Interview by Selcuk Gultasli

Amidst the global rise of populist movements, Indonesia emerges as a captivating case study, where the intricate interplay between populism, democracy, and Islamism unfolds amidst socio-economic transformations and political contests. The recent electoral triumph of Prabowo Subianto has ignited fervent discussions regarding the trajectory of democracy in the world’s largest Muslim-majority nation. In an exclusive interview with the European Center for Populism Studies (ECPS), Professor Vedi Hadiz, Director and Professor of Asian Studies at the Asia Institute, and Assistant Deputy Vice-Chancellor International at the University of Melbourne, provides insights into the nuanced dynamics of populism, Islamism, and democracy in Indonesia.

Professor Hadiz underscores the prevailing notion that Indonesia is often lauded as a model of successful democratic transformation, a reputation he acknowledges as, in many respects, well-deserved. However, he also draws attention to the darker realities overshadowing Indonesia’s democratic journey. Despite its strides towards democracy, Indonesia has long grappled with deep-rooted issues such as corruption and significant flaws, casting a shadow over its democratic credentials.

Moreover, Professor Hadiz highlights a pressing concern regarding the entrenchment of oligarchic power structures and the erosion of democratic norms, particularly under Prabowo’s possible leadership. He emphasizes that the rights of minorities and vulnerable groups have consistently faced limitations within the Indonesian context. Crucially, Indonesia remains under the sway of what he terms an oligarchy—an alliance between the upper echelons of the state bureaucracy and the bourgeoisie elite. This oligarchy wields influence over virtually all major political parties and exerts dominance over key state institutions and mass organizations, shaping the trajectory of Indonesian politics and governance.

#### [Exercise instructions]
**1)** Does each of these statements agree with the introduction to the interview on Indonesia? Reply yes or no to each and quote the exact words that decide it.
(a) Professor Hadiz considers Indonesia's reputation as a model of successful democratic transformation wholly undeserved.
(b) Minority rights have consistently been limited in Indonesia.
(c) The oligarchy has influence over only a few of the major political parties.
**2)** According to the introduction to the interview on Indonesia, which two groups form the alliance that Professor Hadiz terms an oligarchy?

#### [Supplied information]
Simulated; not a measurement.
{"formula": "Ba3ZnPu2O9", "space_group": "P-3m1", "property": "refractive index and optical absorption", "method": {"name": "r²SCAN by independent particles, moved to HSE06's gap, without excitons, local fields, phonons or spin–orbit coupling", "program": "dft", "known_error": "We have no test on magnets, and in our tests on 54 other crystals with direct gaps over 1.2 eV, it missed the refractive index measured below the gap by 3% on average."}, "notes": ["Spin–orbit coupling, which is left out, splits a partly filled f shell, and may change the gap and this spectrum markedly.", "The onsets share the error of HSE06's gap. We have no test on such magnets, and in our tests on four magnetic dioxides of actinides HSE06 missed the measured gap by 0.3 eV on average.", "The remaining notes are on the crystal's structure and ground state.", "A partly filled 5f shell has several states in r²SCAN, and a calculation can end in one that is up to 0.1 eV per atom above the lowest, with another gap and another ranking of the magnetic orders.", "r²SCAN puts the filled 5f levels of plutonium too high and the empty ones too low, so the real gap may be much wider than r²SCAN's, as it was by 1.5 to 2 eV in our tests of three dioxides.", "r²SCAN can choose the wrong magnetic order, or give one to a crystal that really has none."], "caution": "Some of these results are doubtful; see the notes after them.", "values": {"refractive_index_at_long_wavelengths": 2.13, "electronic_permittivity": 4.56, "refractive_index_at_589_nm": 2.21, "refractive_index_at_589_nm_by_polarisation": {"across c": 2.19, "along c": 2.23}, "birefringence_at_long_wavelengths": 0.032, "birefringence_at_589_nm": 0.038, "abbe_number": 19, "onset_of_direct_absorption_at_1_per_μm_eV": 2.96, "onset_above_band_gap_eV": 0.03, "onset_of_direct_absorption_at_10_per_μm_eV": 3.91, "direct_absorption_at_589_nm_per_μm": 0, "efficiency_of_an_ideal_solar_cell_0.5_μm_thick_by_direct_absorption_percent": 4.1}, "structure": {"cell": {"a": 5.994, "c": 7.395}, "sites": [["Ba", "1a", 0, 0, 0], ["Ba", "2d", "1/3", "2/3", 0.3462], ["Zn", "1b", 0, 0, 0.5], ["Pu", "2d", "1/3", "2/3", 0.8232], ["O", "3e", 0.5, 0, 0], ["O", "6i", 0.1673, 0.8327, 0.6661]], "relaxed_in": "r²SCAN", "starting_structure": "a calculated one from the Alexandria database"}, "ground_state": {"method": "r²SCAN", "program": "dft", "energy_above_hull_meV_per_atom": 10, "magnetic_order": "antiferromagnetic"}, "notes_on_the_results": {"notes": ["Every transition is moved up by 1.86 eV, which makes the least direct gap 2.96 eV, as in HSE06. The band gap in HSE06 is 2.93 eV, and without phonons nothing is absorbed between the two.", "The transition across r²SCAN's least direct gap is forbidden or nearly so: its Kane energy 2|p|²/m is under 0.01 eV. The first transition at that point whose mean Kane energy is 1 eV or more lies 2.29 eV higher.", "Up to 10 eV, the mean ε₂, smoothed by 0.1 eV, has peaks of 1.4 at 4.0 eV, 4.4 at 5.2 eV and 4.1 at 6.3 eV.", "Sunlight (AM1.5G) offers 2.3 mA/cm² above the band gap of 2.93 eV, of which a film 500 nm thick on a mirror, with no reflection at its front, absorbs 1.7. With only the radiative loss of a perfect absorber with that gap, a film's efficiency would be 4.1%. That is as uncertain as the absorption near the edge.", "The shift exceeds the gap that it corrects, so the strength of the absorption near the edge is uncertain. Where that absorption is strong, the index is uncertain too, even at long wavelengths. In a magnet one shift for all transitions is crude, and those within an ion's own shell, which colour many such crystals, are missing. With Pu, spin–orbit coupling could lower the edge by anything from almost nothing to about 1.2 eV, and no value from this spectrum is corrected for that. If p, d or f levels of Pu form a band edge, spin–orbit coupling mixes them, which can brighten a weak or forbidden transition, though not one that parity forbids. r²SCAN misplaces the f levels of Pu, so the transitions from or to them are unreliable.", "The remaining notes are on the crystal's structure and ground state.", "The ground state's moments on plutonium are the spins alone, without the orbital moments that spin–orbit coupling brings. The real moments on plutonium, and their order, may be quite different, or they may vanish."]}, "run_times": {"this_property": ["HSE06 single point with band energies, 2 runs (30 atoms, 36 k-points, bands at 3 k-points, spin-polarised): 7.8 to 78 min each on 32 vCPUs.", "PBEsol+U single point, 2 runs (30 atoms, 9 k-points, spin-polarised): 22 to 48 s each on 4 vCPUs (Intel Xeon).", "PBEsol+U search for the lowest filling of the orbitals (30 atoms, 9 k-points, spin-polarised, light settings): 22 min on 4 vCPUs (Intel Xeon).", "r²SCAN single point with independent-particle optics, 2 runs (30 atoms, 144 k-points, spin-polarised): 46 s (1 k-point for the optics, 118 empty bands) and 22 min (174 empty bands, k·p interpolation between the k-points) on 16 vCPUs.", "Together these used 53 vCPU-hours."]}}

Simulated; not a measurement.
{"material": "amorphous SiO₂/largely crystalline HfO₂ with an oxide layer of 75% Li and 25% Mo", "family": "dipole layers between amorphous silica and largely crystalline hafnia", "design": {"dopant": "Mo", "codopant": "Li", "share": 75}, "added_cations_1e14_per_cm2": {"Li": 5.44, "Mo": 1.81}, "method": "Learned potentials made this structure. NEP89 quenched the two films, and PET-MAD relaxed them, and then, with every mass set to 25 u, melted the middle of the stack at 5000 K, held it at 3200 K for 4.5 ps, cooled it to 1400 K in 9 ps and then to 100 K, and relaxed it. r²SCAN at 500 eV (PAW, Γ point, dipole correction) then relaxed it for up to 12 steps, towards 0.12 eV/Å. Atoms tagged 0 stayed where the potentials put them, and those tagged 2 moved as one body. The undoped stacks' and crystalline oxides' values were calculated beforehand in the DFT code, with the same PAW files. A threshold shift is the vacuum step of a blank, which is the same stack with a layer of HfO₂, less this stack's.", "check_against_measurements": "This method missed its check: for six elements, differences between mean shifts were 0.32 V off, where 0.25 was allowed and predicting no change gives 0.44. That supports a large change's direction, and not its size. The other quantities are unchecked. No measured shift was compared for Li. No measured shift was compared for Mo.", "limits": "There is no silicon channel, gate metal or fixed charge, and the layer was put at the interface by hand. The potentials have no explicit long-range electrostatics. PET-MAD's energies favour large dipoles more than r²SCAN's do, so it probably exaggerates differences between layers. The slab's free faces can set its gap. The melt's height is fixed by an assumed volume for each oxide, which the added thickness mostly repeats.", "note": "This is one small glass. Its step scatters from glass to glass by 0.6 to 1.2 V, depending on the layer, so only the mean of many is a prediction. A state's shares are as the DFT code divides it among the atoms, and another division would give other shares.", "zero_of_the_shifts": "The blank only adds HfO₂ to HfO₂, which should shift nothing, yet its vacuum step lies 0.26 ± 0.05 V from that of the stack with no layer, for an unknown cause. So the zero of these shifts is unsure by about that much, and those from the blank were mostly more negative than the measured ones.", "threshold_shift_of_all_cells_V": {"mean": -0.818, "standard_error": 0.082, "cells": 128, "mean_from_the_stack_with_no_layer": -0.553}, "r2SCAN": {"vacuum_step_hafnia_less_silica_eV": -1.661, "slab_gap_eV": 2.499, "highest_filled_state_shares": {"Si": 0.01, "O": 0.91, "Hf": 0.05, "Li": 0.03, "Mo": 0.0}, "lowest_empty_state_shares": {"Si": 0.0, "O": 0.4, "Hf": 0.03, "Li": 0.01, "Mo": 0.56}, "threshold_shift_V": 0.152, "largest_force_left_eV_per_angstrom": 0.1, "dopants": {"Li": {"effective_coordination_number": 3.14, "oxygen_bond_angstrom": 1.956, "share_of_its_oxygens_on_Si": 0.41, "share_of_its_oxygens_on_Hf": 0.59}, "Mo": {"effective_coordination_number": 3.89, "oxygen_bond_angstrom": 1.774, "share_of_its_oxygens_on_Si": 0.0, "share_of_its_oxygens_on_Hf": 0.57}}, "Si_O_Si_bridges": 45, "oxygens_on_one_Si": 6, "O_O_bonds": 0}, "structure_from_the_learned_potentials": {"cell_angstrom": [10.5, 10.5, 28.0], "elements": "Si O O O O O O Si O Si O O Si O Si Si O O O O O O O Si O Si Si Si O Si O O Si O Si O O O Si Si O O O O O O Si Si O O O O O O Si Si O O O O O Si Si O O O O Si O Si O Si O Hf Hf O Hf Hf Hf O O Hf Hf O O Hf Hf O Hf O O O O O O O Hf O Hf Hf O O O Hf O O O O O O Hf O O Hf O O O Hf O O O Hf O O O Hf O Hf O O O O O O O Hf Hf O Hf Hf O O O O Li Li Li Li Mo O Mo O O O O O Li O O Li O", "tags": "00010101010100010110011010101001110000010110100111100011001011001011111012222121222122121121212221111221221122111111122222211221112121211221211111111111111111111", "positions_angstrom": [[4.192, 7.309, 6.159], [10.113, 2.678, 6.835], [5.676, 0.878, 5.037], [4.481, 4.631, 11.892], [7.445, 2.252, 6.542], [4.876, 7.107, 12.757], [2.158, 2.069, 6.313], [5.912, 7.943, 11.82], [2.629, 6.923, 5.931], [0.437, 2.736, 11.816], [1.363, 6.406, 8.259], [2.396, 5.248, 10.39], [7.486, 5.762, 8.493], [6.693, 7.176, 8.38], [5.198, 10.013, 5.856], [8.503, 0.308, 9.657], [8.448, 8.192, 6.292], [7.783, 5.044, 9.921], [9.902, 7.358, 12.59], [10.499, 6.681, 5.892], [5.989, 3.708, 5.169], [3.875, 3.214, 9.84], [1.401, 7.533, 10.867], [3.377, 1.341, 7.109], [0.795, 9.526, 12.424], [1.363, 6.176, 6.632], [10.074, 10.484, 12.067], [5.959, 2.256, 5.919], [8.639, 9.977, 12.655], [1.162, 3.162, 6.995], [6.44, 9.789, 6.877], [8.713, 5.099, 12.402], [1.227, 6.234, 9.887], [9.882, 0.076, 10.46], [8.837, 1.728, 7.139], [5.156, 6.067, 5.799], [8.263, 9.516, 8.695], [6.666, 4.734, 7.539], [5.213, 7.354, 8.997], [9.103, 4.734, 10.844], [4.788, 8.552, 5.253], [3.863, 2.187, 15.958], [4.796, 5.838, 9.537], [4.737, 2.256, 7.019], [7.275, 0.524, 10.712], [1.644, 3.34, 8.55], [6.424, 5.077, 5.945], [7.171, 0.087, 12.272], [5.841, 10.111, 17.028], [0.933, 3.883, 12.771], [9.644, 3.211, 10.897], [8.926, 6.031, 7.81], [8.643, 1.626, 8.747], [3.774, 10.405, 6.525], [4.726, 5.504, 13.251], [8.521, 6.631, 12.97], [4.245, 7.67, 7.756], [7.83, 5.786, 5.444], [5.324, 8.235, 10.331], [1.404, 4.589, 6.308], [1.813, 7.484, 13.647], [0.909, 7.907, 12.397], [8.938, 6.659, 6.299], [8.978, 0.225, 6.527], [10.387, 1.448, 12.69], [2.813, 1.052, 8.606], [10.274, 5.646, 10.23], [2.498, 2.384, 9.535], [1.629, 2.112, 10.856], [3.924, 4.755, 10.375], [7.354, 7.25, 11.995], [8.029, 9.513, 7.085], [4.28, 9.871, 19.226], [9.542, 1.651, 22.536], [4.295, 9.484, 21.436], [0.796, 8.046, 22.96], [6.044, 1.649, 22.537], [4.123, 3.31, 17.723], [9.542, 6.9, 22.535], [9.273, 9.041, 17.054], [2.544, 8.368, 21.143], [7.792, 9.487, 21.439], [2.544, 6.897, 22.533], [4.272, 4.561, 19.326], [0.79, 5.605, 22.902], [0.794, 4.234, 21.434], [9.447, 5.239, 18.778], [7.788, 5.607, 22.909], [2.449, 0.254, 18.712], [2.745, 2.144, 18.501], [7.795, 2.8, 22.963], [8.26, 6.647, 18.146], [6.044, 3.12, 21.147], [0.8, 9.682, 19.321], [7.795, 8.049, 22.963], [4.293, 8.046, 22.961], [7.792, 4.237, 21.437], [5.98, 5.007, 14.072], [8.018, 7.734, 16.224], [6.199, 0.319, 18.836], [6.188, 7.307, 17.061], [2.544, 3.117, 21.142], [4.292, 2.796, 22.961], [4.33, 8.436, 17.257], [7.789, 0.358, 22.911], [9.532, 0.398, 20.952], [2.932, 1.647, 13.592], [9.292, 3.884, 17.363], [0.796, 2.796, 22.96], [2.539, 0.393, 20.951], [2.71, 5.947, 18.754], [7.142, 9.006, 15.014], [2.961, 4.855, 17.064], [7.462, 3.052, 17.541], [0.346, 0.911, 17.478], [0.633, 5.662, 15.653], [4.732, 10.373, 14.639], [0.794, 9.484, 21.435], [9.542, 8.372, 21.148], [6.039, 0.397, 20.951], [0.79, 0.355, 22.904], [4.294, 4.235, 21.434], [2.54, 5.643, 20.95], [7.69, 9.481, 19.361], [4.49, 7.09, 18.88], [6.044, 6.898, 22.536], [6.038, 5.646, 20.949], [6.203, 5.982, 18.705], [3.072, 10.173, 16.878], [5.961, 4.584, 17.284], [4.294, 0.355, 22.907], [8.914, 0.715, 15.289], [6.045, 8.371, 21.148], [8.09, 1.227, 18.224], [9.531, 5.647, 20.95], [6.764, 0.428, 15.276], [9.442, 10.191, 18.609], [9.543, 3.122, 21.148], [2.544, 1.648, 22.534], [2.311, 6.529, 15.341], [4.293, 5.604, 22.906], [0.505, 2.734, 15.383], [7.668, 4.372, 19.339], [2.412, 7.438, 17.429], [6.712, 3.287, 14.042], [5.542, 5.742, 15.752], [0.756, 4.163, 16.683], [5.224, 8.5, 14.266], [3.281, 0.799, 15.038], [6.777, 1.205, 13.361], [0.076, 1.103, 15.7], [4.15, 7.624, 15.504], [1.394, 0.098, 14.997], [8.355, 6.622, 14.579], [6.89, 2.394, 15.798], [6.022, 9.432, 12.438], [10.499, 4.737, 14.128], [3.395, 5.256, 14.169], [0.9, 4.967, 19.137], [2.623, 3.68, 13.364], [5.704, 2.206, 18.44]]}, "structure_after_r2SCAN": {"cell_angstrom": [10.5, 10.5, 28.0], "elements": "Si O O O O O O Si O Si O O Si O Si Si O O O O O O O Si O Si Si Si O Si O O Si O Si O O O Si Si O O O O O O Si Si O O O O O O Si Si O O O O O Si Si O O O O Si O Si O Si O Hf Hf O Hf Hf Hf O O Hf Hf O O Hf Hf O Hf O O O O O O O Hf O Hf Hf O O O Hf O O O O O O Hf O O Hf O O O Hf O O O Hf O O O Hf O Hf O O O O O O O Hf Hf O Hf Hf O O O O Li Li Li Li Mo O Mo O O O O O Li O O Li O", "tags": "00010101010100010110011010101001110000010110100111100011001011001011111012222121222122121121212221111221221122111111122222211221112121211221211111111111111111111", "positions_angstrom": [[4.192, 7.309, 6.159], [10.113, 2.678, 6.835], [5.676, 0.878, 5.037], [4.4, 4.698, 11.927], [7.445, 2.252, 6.542], [4.845, 7.232, 12.659], [2.158, 2.069, 6.313], [5.908, 8.063, 11.762], [2.629, 6.923, 5.931], [0.444, 2.83, 11.795], [1.363, 6.406, 8.259], [2.373, 5.3, 10.392], [7.486, 5.762, 8.493], [6.693, 7.176, 8.38], [5.198, 10.013, 5.856], [8.496, 0.312, 9.648], [8.448, 8.192, 6.292], [7.768, 5.078, 9.938], [9.918, 7.461, 12.548], [10.499, 6.681, 5.892], [5.989, 3.708, 5.169], [3.855, 3.244, 9.867], [1.395, 7.626, 10.806], [3.377, 1.341, 7.109], [0.799, 9.64, 12.4], [1.363, 6.176, 6.632], [10.07, 10.594, 12.067], [5.959, 2.256, 5.919], [8.636, 10.1, 12.659], [1.162, 3.162, 6.995], [6.44, 9.789, 6.877], [8.689, 5.226, 12.416], [1.213, 6.292, 9.88], [9.875, 0.135, 10.463], [8.837, 1.728, 7.139], [5.156, 6.067, 5.799], [8.263, 9.516, 8.695], [6.666, 4.734, 7.539], [5.213, 7.354, 8.997], [9.091, 4.816, 10.866], [4.788, 8.552, 5.253], [3.89, 2.562, 15.859], [4.8, 5.859, 9.573], [4.737, 2.256, 7.019], [7.258, 0.546, 10.675], [1.644, 3.34, 8.55], [6.424, 5.077, 5.945], [7.167, 0.191, 12.251], [5.856, 10.498, 16.957], [0.954, 4.021, 12.685], [9.619, 3.289, 10.917], [8.926, 6.031, 7.81], [8.643, 1.626, 8.747], [3.774, 10.405, 6.525], [4.71, 5.665, 13.22], [8.512, 6.786, 12.927], [4.245, 7.67, 7.756], [7.83, 5.786, 5.444], [5.326, 8.322, 10.27], [1.404, 4.589, 6.308], [1.86, 7.62, 13.553], [0.921, 8.023, 12.333], [8.938, 6.659, 6.299], [8.978, 0.225, 6.527], [10.395, 1.559, 12.702], [2.813, 1.052, 8.606], [10.257, 5.725, 10.242], [2.496, 2.387, 9.534], [1.598, 2.139, 10.841], [3.893, 4.789, 10.388], [7.365, 7.394, 11.919], [8.029, 9.513, 7.085], [4.323, 10.314, 19.149], [9.586, 2.132, 22.435], [4.338, 9.965, 21.334], [0.84, 8.526, 22.859], [6.087, 2.13, 22.436], [4.171, 3.723, 17.592], [9.586, 7.381, 22.434], [9.337, 9.431, 16.957], [2.588, 8.849, 21.042], [7.836, 9.968, 21.337], [2.588, 7.378, 22.431], [4.324, 4.984, 19.214], [0.834, 6.086, 22.801], [0.837, 4.715, 21.333], [9.492, 5.63, 18.67], [7.832, 6.088, 22.808], [2.509, 0.687, 18.62], [2.788, 2.576, 18.382], [7.838, 3.28, 22.861], [8.331, 7.04, 18.022], [6.088, 3.601, 21.046], [0.84, 10.157, 19.218], [7.838, 8.53, 22.862], [4.336, 8.527, 22.86], [7.836, 4.718, 21.336], [6.014, 5.239, 13.994], [8.086, 8.101, 16.132], [6.236, 0.744, 18.74], [6.254, 7.727, 16.979], [2.587, 3.598, 21.04], [4.335, 3.277, 22.86], [4.356, 8.821, 17.133], [7.832, 0.839, 22.81], [9.575, 0.879, 20.85], [3.033, 1.993, 13.454], [9.338, 4.252, 17.288], [0.84, 3.277, 22.859], [2.583, 0.874, 20.849], [2.751, 6.358, 18.668], [7.181, 9.374, 14.962], [2.988, 5.259, 16.977], [7.493, 3.46, 17.412], [0.349, 1.365, 17.327], [0.635, 5.995, 15.634], [4.745, 10.709, 14.579], [0.838, 9.965, 21.333], [9.586, 8.853, 21.046], [6.082, 0.878, 20.85], [0.834, 0.836, 22.803], [4.337, 4.716, 21.333], [2.584, 6.124, 20.848], [7.741, 9.928, 19.264], [4.529, 7.504, 18.765], [6.087, 7.378, 22.435], [6.081, 6.127, 20.848], [6.238, 6.391, 18.59], [3.107, 10.557, 16.802], [6.003, 5.002, 17.155], [4.338, 0.836, 22.805], [8.934, 1.048, 15.182], [6.088, 8.851, 21.046], [8.111, 1.635, 18.088], [9.575, 6.128, 20.849], [6.776, 0.784, 15.218], [9.484, 10.618, 18.478], [9.587, 3.602, 21.046], [2.587, 2.129, 22.433], [2.353, 6.784, 15.317], [4.337, 6.085, 22.804], [0.463, 3.132, 15.222], [7.699, 4.805, 19.233], [2.427, 7.825, 17.343], [6.81, 3.571, 13.892], [5.684, 6.161, 15.619], [0.763, 4.469, 16.647], [5.198, 8.84, 14.146], [3.308, 1.174, 14.929], [6.787, 1.386, 13.256], [0.09, 1.485, 15.548], [4.196, 7.925, 15.422], [1.457, 0.478, 14.906], [8.298, 6.899, 14.524], [6.953, 2.767, 15.671], [6.005, 9.542, 12.42], [10.617, 4.916, 14.103], [3.405, 5.452, 14.166], [0.944, 5.367, 19.067], [2.707, 3.946, 13.143], [5.748, 2.63, 18.326]]}, "run_times": ["melt and quench of 2 cells with the learned potential PET-MAD, 64 runs (161 atoms): 2,026 to 5,312 s each on 4 vCPUs (AMD EPYC, Intel Xeon).", "r²SCAN relaxation, 128 runs (161 atoms): 101 to 1,311 s each on 16 vCPUs (AMD EPYC, Intel Xeon).", "HSE06 single point, 4 runs (161 atoms): 416 to 1,036 s each on 16 vCPUs (AMD EPYC, Intel Xeon)."]}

#### [Answers in order]
**1)**
(a) No: "a reputation he acknowledges as, in many respects, well-deserved"
(b) Yes: "the rights of minorities and vulnerable groups have consistently faced limitations within the Indonesian context"
(c) No: "This oligarchy wields influence over virtually all major political parties"

**2)** The upper echelons of the state bureaucracy and the bourgeoisie elite.